Talks aimed at ending the ongoing impasse between beef farmers and producers will get underway tomorrow morning, as retailers moved to assure customers there will be no shortages of Irish product on supermarket shelves.
Farming organisations will meet with processors’ representatives Meat Industry Ireland in talks convened by Agriculture Minister Michael Creed, who said an “urgent solution” was required to the dispute over the price paid to farmers for cattle and other conditions.
“Now is the time for people to take a step back from entrenched positions and to take a positive approach towards resolving their differences,” Mr Creed said.
“I expect all sides to recognise the urgency of the current situation, and to enter talks in good faith and with a firm intention to reach agreement.”
MII has agreed to Mr Creed’s request that beef slaughtering operations will remain suspended in blockaded plants during the talks, but said existing limited stocks of beef must be allowed free movement in and out of meat plants: “This is critical to avoiding further loss of domestic and export customers for Irish beef which would be to the long-term detriment of the sector.”
The Irish Farmers’ Association has put the onus on both the Minister and MII to table proposals to appease their members.
IFA president, Joe Healy, said: “We can’t afford to spend any time on posturing and game playing. We need to get this solved this weekend. IFA has detailed proposals which were put forward by our National Livestock Committee and agreed at our National Council this week.”

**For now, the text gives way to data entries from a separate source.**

Calculated properties

1. Cr₂SiO₄ (Fddd), temperature: 600: HSE 4ph share of the total scattering rate of heat-carrying phonons at 600 K (HSE06 phonon BTE) 17.9 %, Λ at κ_cum/κL = 0.5 (HSE06 phonon BTE, 600 K) 17.3 nm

Computed values

Formula	Space group	Theory	Remark	ΔH_mix relative to ScPO₄ (I41/amd) and ScAsO₄ (I41/amd) [meV per atom]
tetragonal Sc₂AsPO₈	#119	PW91	doubtful: it includes the strain energy of another functional's geometry	4.424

Computed values

Q: What does PET-MAD-S 1.6 (machine-learned potential) give for a (11-20) slab of francium scandium selenide FrScSe2 (space group P63/mmc) (d_slab = 6.0 Å)?
A: The surface energy is 0.4 J/m2.

Q: What does rev-vdW-DF2 give for a Bi dopant on a Se site (Bi_Se) (site 1 of 4) in WNbSe2Te2 (space group Cm) (doped with 12.5% bismuth) (remark: doubtful: the cells may differ in a second way, such as a distortion that only some of them made, so their differences needn't come from the stated change)?
A: The near-Fermi-level density of states (DOS, window half-width ≈ 0.4 eV) is 0.527 states/eV per atom.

Meanwhile, retailers Tesco and Lidl issued reassurances over its supply of beef following Aldi’s announcement that it has started stocking UK-processed beef to meet demand.
Bord Bia CEO, Tara McCarthy, had confirmed that the State agency recently approved a beef plant in Northern Ireland, run by Dawn Meats, to process cattle raised in the Republic.
“Clearly we would love all of the value all of the time to be captured in Ireland but that’s not possible with the current impasse,” she told RTÉ’s News at One.
Asked if there is a possibility of Irish shops running out of Irish beef, Ms McCarthy said she does not know: “It’s a finite issue and stocks could run out and it would be an awful shame for consumers not to have the option of buying Quality Assured Irish beef and we hope that never happens.”
However, a spokesperson for Tesco told the Irish Examiner that it “has no plans to process Irish beef in the UK for our customers here in Ireland”.
“We continue to source 100% of our Tesco brand fresh beef from Irish suppliers and this has not changed. All of the Tesco fresh pork, lamb and chicken is 100% Irish. We continue to provide our customers with a wide range of Irish meat products,” the spokesperson said.
Lidl said it is not experiencing any shortage of fresh beef products at present: “We remain committed to our Irish supply base, supporting local farmers and providing Irish consumers with the best quality beef. We are hopeful of a swift resolution to this issue.”